## Task instructions:
Among the entries below, one stretch runs from the line that contains "paramagnetic Curie temperature θp: 107 K" through the line that contains "remark: Some of". Repeat that stretch exactly, ends included, and only that.

## The records:
*** Begin section ***
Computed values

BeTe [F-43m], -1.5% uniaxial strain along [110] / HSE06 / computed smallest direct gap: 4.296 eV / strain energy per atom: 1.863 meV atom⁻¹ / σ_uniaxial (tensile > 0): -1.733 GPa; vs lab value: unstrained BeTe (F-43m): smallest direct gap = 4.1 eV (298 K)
*** End section ***
*** Begin section ***
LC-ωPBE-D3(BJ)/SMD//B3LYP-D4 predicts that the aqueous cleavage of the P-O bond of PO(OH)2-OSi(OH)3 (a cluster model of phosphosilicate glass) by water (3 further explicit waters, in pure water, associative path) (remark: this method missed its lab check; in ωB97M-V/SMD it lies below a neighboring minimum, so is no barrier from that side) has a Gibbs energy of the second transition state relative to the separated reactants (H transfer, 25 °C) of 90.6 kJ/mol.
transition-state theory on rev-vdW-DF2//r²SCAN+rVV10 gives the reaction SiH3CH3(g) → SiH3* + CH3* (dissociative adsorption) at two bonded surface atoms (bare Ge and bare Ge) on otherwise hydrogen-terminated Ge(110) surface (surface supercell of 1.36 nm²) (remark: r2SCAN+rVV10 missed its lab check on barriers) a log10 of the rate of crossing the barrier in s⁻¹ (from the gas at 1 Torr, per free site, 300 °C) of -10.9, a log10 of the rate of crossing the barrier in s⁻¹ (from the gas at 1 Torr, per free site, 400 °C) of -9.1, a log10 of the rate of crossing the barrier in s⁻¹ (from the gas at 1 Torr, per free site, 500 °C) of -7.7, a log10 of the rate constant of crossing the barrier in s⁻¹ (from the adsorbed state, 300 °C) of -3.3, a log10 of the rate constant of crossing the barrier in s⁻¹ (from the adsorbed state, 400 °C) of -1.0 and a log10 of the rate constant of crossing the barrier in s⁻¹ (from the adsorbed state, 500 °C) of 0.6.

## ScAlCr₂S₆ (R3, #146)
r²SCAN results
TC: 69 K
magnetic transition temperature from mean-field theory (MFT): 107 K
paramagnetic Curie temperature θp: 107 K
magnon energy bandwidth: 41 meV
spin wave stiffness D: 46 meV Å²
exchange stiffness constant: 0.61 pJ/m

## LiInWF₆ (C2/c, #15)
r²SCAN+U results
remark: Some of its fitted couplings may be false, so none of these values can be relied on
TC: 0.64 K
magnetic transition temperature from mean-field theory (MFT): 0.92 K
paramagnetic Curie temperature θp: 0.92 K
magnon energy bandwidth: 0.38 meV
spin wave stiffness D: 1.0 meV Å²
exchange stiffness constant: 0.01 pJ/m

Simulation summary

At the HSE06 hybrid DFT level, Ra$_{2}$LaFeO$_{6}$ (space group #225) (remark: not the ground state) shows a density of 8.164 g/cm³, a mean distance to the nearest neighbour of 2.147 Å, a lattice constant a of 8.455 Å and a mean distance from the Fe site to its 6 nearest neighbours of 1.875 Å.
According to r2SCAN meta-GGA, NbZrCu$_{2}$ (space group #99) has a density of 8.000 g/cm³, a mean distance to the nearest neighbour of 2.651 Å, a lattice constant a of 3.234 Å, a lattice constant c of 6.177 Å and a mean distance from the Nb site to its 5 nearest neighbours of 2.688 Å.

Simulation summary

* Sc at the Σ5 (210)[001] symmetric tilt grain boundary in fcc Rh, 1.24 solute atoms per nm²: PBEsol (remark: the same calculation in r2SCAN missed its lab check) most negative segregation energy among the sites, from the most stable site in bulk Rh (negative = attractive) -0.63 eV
*** End section ***
*** Begin section ***
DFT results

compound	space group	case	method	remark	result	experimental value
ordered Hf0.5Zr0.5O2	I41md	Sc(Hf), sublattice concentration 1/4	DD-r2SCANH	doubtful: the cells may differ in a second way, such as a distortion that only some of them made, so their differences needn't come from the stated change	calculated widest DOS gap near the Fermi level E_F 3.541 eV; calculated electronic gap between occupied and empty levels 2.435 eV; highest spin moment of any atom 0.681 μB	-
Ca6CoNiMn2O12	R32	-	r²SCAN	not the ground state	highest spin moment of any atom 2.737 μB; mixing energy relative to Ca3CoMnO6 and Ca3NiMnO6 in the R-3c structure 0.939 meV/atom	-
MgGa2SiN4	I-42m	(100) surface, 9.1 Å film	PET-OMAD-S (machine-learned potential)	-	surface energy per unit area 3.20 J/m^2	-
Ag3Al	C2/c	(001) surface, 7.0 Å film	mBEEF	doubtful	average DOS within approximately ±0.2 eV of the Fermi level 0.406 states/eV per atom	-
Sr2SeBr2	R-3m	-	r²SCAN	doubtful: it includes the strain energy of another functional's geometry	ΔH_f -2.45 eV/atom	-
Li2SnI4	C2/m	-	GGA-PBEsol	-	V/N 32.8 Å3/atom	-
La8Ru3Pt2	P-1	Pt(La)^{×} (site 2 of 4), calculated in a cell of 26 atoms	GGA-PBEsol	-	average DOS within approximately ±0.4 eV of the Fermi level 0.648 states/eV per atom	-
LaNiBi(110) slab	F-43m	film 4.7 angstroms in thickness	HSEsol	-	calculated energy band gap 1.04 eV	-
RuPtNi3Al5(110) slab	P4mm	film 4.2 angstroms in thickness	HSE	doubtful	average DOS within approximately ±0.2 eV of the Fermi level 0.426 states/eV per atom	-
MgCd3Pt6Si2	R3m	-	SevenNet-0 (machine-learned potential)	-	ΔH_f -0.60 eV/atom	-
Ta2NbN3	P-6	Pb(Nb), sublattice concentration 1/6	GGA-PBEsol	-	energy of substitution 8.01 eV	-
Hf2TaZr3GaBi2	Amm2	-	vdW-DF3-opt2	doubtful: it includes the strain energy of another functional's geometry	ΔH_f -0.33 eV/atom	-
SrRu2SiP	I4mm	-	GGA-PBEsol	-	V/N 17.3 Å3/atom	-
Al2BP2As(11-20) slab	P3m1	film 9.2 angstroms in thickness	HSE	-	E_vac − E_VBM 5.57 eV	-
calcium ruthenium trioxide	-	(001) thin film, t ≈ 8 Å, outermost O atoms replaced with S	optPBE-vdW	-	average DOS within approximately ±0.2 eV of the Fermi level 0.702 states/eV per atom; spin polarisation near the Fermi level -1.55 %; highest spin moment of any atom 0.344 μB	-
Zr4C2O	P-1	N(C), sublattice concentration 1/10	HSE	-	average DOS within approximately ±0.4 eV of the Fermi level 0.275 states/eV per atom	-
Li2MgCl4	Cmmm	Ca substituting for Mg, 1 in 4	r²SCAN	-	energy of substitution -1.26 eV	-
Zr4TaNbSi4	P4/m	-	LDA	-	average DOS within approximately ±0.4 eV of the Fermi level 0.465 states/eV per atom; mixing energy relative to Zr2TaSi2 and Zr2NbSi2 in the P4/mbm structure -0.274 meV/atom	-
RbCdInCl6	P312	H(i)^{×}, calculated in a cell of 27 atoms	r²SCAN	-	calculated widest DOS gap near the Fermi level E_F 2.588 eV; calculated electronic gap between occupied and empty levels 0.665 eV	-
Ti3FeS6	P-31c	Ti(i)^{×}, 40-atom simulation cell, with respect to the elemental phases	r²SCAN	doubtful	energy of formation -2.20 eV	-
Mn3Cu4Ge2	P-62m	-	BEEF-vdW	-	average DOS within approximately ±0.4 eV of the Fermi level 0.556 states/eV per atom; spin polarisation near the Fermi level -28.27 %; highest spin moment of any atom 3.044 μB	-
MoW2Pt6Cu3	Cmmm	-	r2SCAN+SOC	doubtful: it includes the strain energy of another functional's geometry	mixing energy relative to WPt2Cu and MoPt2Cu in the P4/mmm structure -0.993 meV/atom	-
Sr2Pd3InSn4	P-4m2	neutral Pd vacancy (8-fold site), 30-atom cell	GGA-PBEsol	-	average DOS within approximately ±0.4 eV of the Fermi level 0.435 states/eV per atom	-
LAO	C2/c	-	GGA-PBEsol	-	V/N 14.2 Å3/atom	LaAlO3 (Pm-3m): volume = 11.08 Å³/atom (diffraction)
*** End section ***
## Solution for this problem:
paramagnetic Curie temperature θp: 107 K
magnon energy bandwidth: 41 meV
spin wave stiffness D: 46 meV Å²
exchange stiffness constant: 0.61 pJ/m

## LiInWF₆ (C2/c, #15)
r²SCAN+U results
remark: Some of its fitted couplings may be false, so none of these values can be relied on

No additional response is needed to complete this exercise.